▶ What you have to do
Reproduce the full listing that follows, matching it exactly.
### Available data ###
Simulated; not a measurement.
{"formula": "CuMnSe2", "space_group": "P-42m", "property": "band gap", "method": {"name": "HSE06, without phonons or spin–orbit coupling", "program": "dft", "known_error": "In our tests HSE06 and r²SCAN disagreed on which magnets are half-metals, as on Co₂MnSi and Co₂FeSi, and we have no test of one spin's gap against measurement."}, "notes": ["HSE06 exaggerates a metal's splitting of the spins, and can make a half-metal of one that really has no such gap, or no moments.", "The calculation keeps the crystal's symmetry, so it could miss a gap that needs orbitals or charges to order, or atoms to pair.", "The remaining notes are on the crystal's structure and ground state.", "Without a U, r²SCAN can turn an insulating sulfide or selenide with moments into a metal, as r²SCAN did GaV₄S₈ in our tests, though most such metals had no gap in HSE06 either.", "r²SCAN can give a metal moments that are too large, or that the real one lacks, and can choose the wrong order."], "values": {"band_gap_eV": 0.0, "gap_of_one_spin_eV": 3.03}, "structure": {"cell": {"a": 5.75, "c": 5.426}, "sites": [["Cu", "1a", 0, 0, 0], ["Cu", "1c", 0, 0, 0.5], ["Mn", "2e", 0.5, 0, 0], ["Se", "4n", 0.2501, 0.2501, 0.2602]], "relaxed_in": "r²SCAN", "starting_structure": "a guess, made by putting other elements into another crystal's structure, and relaxing or resizing it with learned potentials"}, "ground_state": {"method": "r²SCAN", "program": "dft", "energy_above_hull_meV_per_atom": 57, "band_gap_eV": 0.0, "magnetic_order": "ferromagnetic"}, "notes_on_the_results": {"notes": ["It is a half-metal in HSE06: the minority spin has a gap of 3.03 eV, with the Fermi level about 0.7 eV above the gap's lower edge.", "In r²SCAN it is a half-metal too."]}, "run_times": {"this_property": ["HSE06 single point with band energies, 2 runs (8 atoms, 5×5×5 k-mesh, bands at 10 k-points, spin-polarised): 64 s to 2.1 min each on 16 vCPUs.", "PBEsol+U single point, 2 runs (8 atoms, 3×3×3 k-mesh, spin-polarised): 11 to 12 s each on 4 vCPUs (Intel Xeon).", "PBEsol+U search for the lowest filling of the orbitals (8 atoms, 3×3×3 k-mesh, spin-polarised, light settings): 15 s on 4 vCPUs (Intel Xeon).", "Together these used 53 vCPU-minutes."]}}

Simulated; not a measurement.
{"formula": "Ba2Pd3Ga4Sn", "space_group": "P-4m2", "property": "plasma frequency and Fermi velocity", "method": {"name": "r²SCAN", "program": "The DFT code and BoltzTraP2 26.3.1", "known_error": "In our tests on 28 metals, its plasma frequencies missed the measured ones by 13% in the median and were mostly too high, most of all in the magnets Fe and FeSn, at 1.7 and 2.6 times the measured."}, "notes": ["BoltzTraP2 interpolated the bands from 234 irreducible k-points. The sums over the Fermi surface are at 300 K, without spin–orbit coupling. The plasma frequency is Drude's, unscreened. All electrons are taken to have one mean free path λ, which isn't calculated. Correlations that make electrons heavier are left out."], "values": {"plasma_frequency_eV": 3.75, "rms_fermi_velocity_1e5_m_per_s": 4.69, "resistivity_times_mean_free_path_1e-16_ohm_m2": 17.3, "lowest_plasma_frequency_eV": 2.17, "highest_plasma_frequency_eV": 4.33, "resistivity_times_mean_free_path_along_best_axis_1e-16_ohm_m2": 13.2, "resistivity_times_mean_free_path_along_worst_axis_1e-16_ohm_m2": 46.4}, "structure": {"cell": {"a": 4.507, "c": 10.958}, "sites": [["Ba", "2g", 0, 0.5, 0.2574], ["Pd", "1a", 0, 0, 0], ["Pd", "2g", 0, 0.5, 0.6161], ["Ga", "1c", 0.5, 0.5, 0.5], ["Ga", "1d", 0, 0, 0.5], ["Ga", "2g", 0, 0.5, 0.8563], ["Sn", "1b", 0.5, 0.5, 0]], "relaxed_in": "r²SCAN", "starting_structure": "a calculated one from the Alexandria database"}, "ground_state": {"method": "r²SCAN", "program": "dft", "energy_above_hull_meV_per_atom": 74, "magnetic_order": "none"}, "notes_on_the_results": {"notes": ["The plasma frequency is 4.33 eV in the ab plane and 2.17 along c, with a root mean square of 3.75. On their own k-mesh, these sums have 0.54 states per eV and atom at the Fermi level.", "The resistivity times λ is 13.2 × 10⁻¹⁶ Ω m² in the ab plane and 46.4 along c, with a harmonic mean of 17.3."]}, "run_times": {"this_property": ["r²SCAN single point with band energies (10 atoms, 196 k-points, bands at 42 k-points): 25 s on 4 vCPUs (AMD EPYC).", "r²SCAN single point with band energies, 4 runs (10 atoms, 196 k-points): from 17 s (bands at 105 k-points) to 57 s (bands at 320 k-points) on 16 vCPUs, summing to 2.1 min.", "BoltzTraP2, band interpolation and Boltzmann transport, 3 runs (10 atoms, 7 bands): from 4 s (42 irreducible k-points) to 5 s (234 irreducible k-points) on 4 vCPUs (AMD EPYC), summing to 13 s.", "Together these used 36 vCPU-minutes."]}}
###
▶ Answer
Simulated; not a measurement.
{"formula": "CuMnSe2", "space_group": "P-42m", "property": "band gap", "method": {"name": "HSE06, without phonons or spin–orbit coupling", "program": "dft", "known_error": "In our tests HSE06 and r²SCAN disagreed on which magnets are half-metals, as on Co₂MnSi and Co₂FeSi, and we have no test of one spin's gap against measurement."}, "notes": ["HSE06 exaggerates a metal's splitting of the spins, and can make a half-metal of one that really has no such gap, or no moments.", "The calculation keeps the crystal's symmetry, so it could miss a gap that needs orbitals or charges to order, or atoms to pair.", "The remaining notes are on the crystal's structure and ground state.", "Without a U, r²SCAN can turn an insulating sulfide or selenide with moments into a metal, as r²SCAN did GaV₄S₈ in our tests, though most such metals had no gap in HSE06 either.", "r²SCAN can give a metal moments that are too large, or that the real one lacks, and can choose the wrong order."], "values": {"band_gap_eV": 0.0, "gap_of_one_spin_eV": 3.03}, "structure": {"cell": {"a": 5.75, "c": 5.426}, "sites": [["Cu", "1a", 0, 0, 0], ["Cu", "1c", 0, 0, 0.5], ["Mn", "2e", 0.5, 0, 0], ["Se", "4n", 0.2501, 0.2501, 0.2602]], "relaxed_in": "r²SCAN", "starting_structure": "a guess, made by putting other elements into another crystal's structure, and relaxing or resizing it with learned potentials"}, "ground_state": {"method": "r²SCAN", "program": "dft", "energy_above_hull_meV_per_atom": 57, "band_gap_eV": 0.0, "magnetic_order": "ferromagnetic"}, "notes_on_the_results": {"notes": ["It is a half-metal in HSE06: the minority spin has a gap of 3.03 eV, with the Fermi level about 0.7 eV above the gap's lower edge.", "In r²SCAN it is a half-metal too."]}, "run_times": {"this_property": ["HSE06 single point with band energies, 2 runs (8 atoms, 5×5×5 k-mesh, bands at 10 k-points, spin-polarised): 64 s to 2.1 min each on 16 vCPUs.", "PBEsol+U single point, 2 runs (8 atoms, 3×3×3 k-mesh, spin-polarised): 11 to 12 s each on 4 vCPUs (Intel Xeon).", "PBEsol+U search for the lowest filling of the orbitals (8 atoms, 3×3×3 k-mesh, spin-polarised, light settings): 15 s on 4 vCPUs (Intel Xeon).", "Together these used 53 vCPU-minutes."]}}

Simulated; not a measurement.
{"formula": "Ba2Pd3Ga4Sn", "space_group": "P-4m2", "property": "plasma frequency and Fermi velocity", "method": {"name": "r²SCAN", "program": "The DFT code and BoltzTraP2 26.3.1", "known_error": "In our tests on 28 metals, its plasma frequencies missed the measured ones by 13% in the median and were mostly too high, most of all in the magnets Fe and FeSn, at 1.7 and 2.6 times the measured."}, "notes": ["BoltzTraP2 interpolated the bands from 234 irreducible k-points. The sums over the Fermi surface are at 300 K, without spin–orbit coupling. The plasma frequency is Drude's, unscreened. All electrons are taken to have one mean free path λ, which isn't calculated. Correlations that make electrons heavier are left out."], "values": {"plasma_frequency_eV": 3.75, "rms_fermi_velocity_1e5_m_per_s": 4.69, "resistivity_times_mean_free_path_1e-16_ohm_m2": 17.3, "lowest_plasma_frequency_eV": 2.17, "highest_plasma_frequency_eV": 4.33, "resistivity_times_mean_free_path_along_best_axis_1e-16_ohm_m2": 13.2, "resistivity_times_mean_free_path_along_worst_axis_1e-16_ohm_m2": 46.4}, "structure": {"cell": {"a": 4.507, "c": 10.958}, "sites": [["Ba", "2g", 0, 0.5, 0.2574], ["Pd", "1a", 0, 0, 0], ["Pd", "2g", 0, 0.5, 0.6161], ["Ga", "1c", 0.5, 0.5, 0.5], ["Ga", "1d", 0, 0, 0.5], ["Ga", "2g", 0, 0.5, 0.8563], ["Sn", "1b", 0.5, 0.5, 0]], "relaxed_in": "r²SCAN", "starting_structure": "a calculated one from the Alexandria database"}, "ground_state": {"method": "r²SCAN", "program": "dft", "energy_above_hull_meV_per_atom": 74, "magnetic_order": "none"}, "notes_on_the_results": {"notes": ["The plasma frequency is 4.33 eV in the ab plane and 2.17 along c, with a root mean square of 3.75. On their own k-mesh, these sums have 0.54 states per eV and atom at the Fermi level.", "The resistivity times λ is 13.2 × 10⁻¹⁶ Ω m² in the ab plane and 46.4 along c, with a harmonic mean of 17.3."]}, "run_times": {"this_property": ["r²SCAN single point with band energies (10 atoms, 196 k-points, bands at 42 k-points): 25 s on 4 vCPUs (AMD EPYC).", "r²SCAN single point with band energies, 4 runs (10 atoms, 196 k-points): from 17 s (bands at 105 k-points) to 57 s (bands at 320 k-points) on 16 vCPUs, summing to 2.1 min.", "BoltzTraP2, band interpolation and Boltzmann transport, 3 runs (10 atoms, 7 bands): from 4 s (42 irreducible k-points) to 5 s (234 irreducible k-points) on 4 vCPUs (AMD EPYC), summing to 13 s.", "Together these used 36 vCPU-minutes."]}}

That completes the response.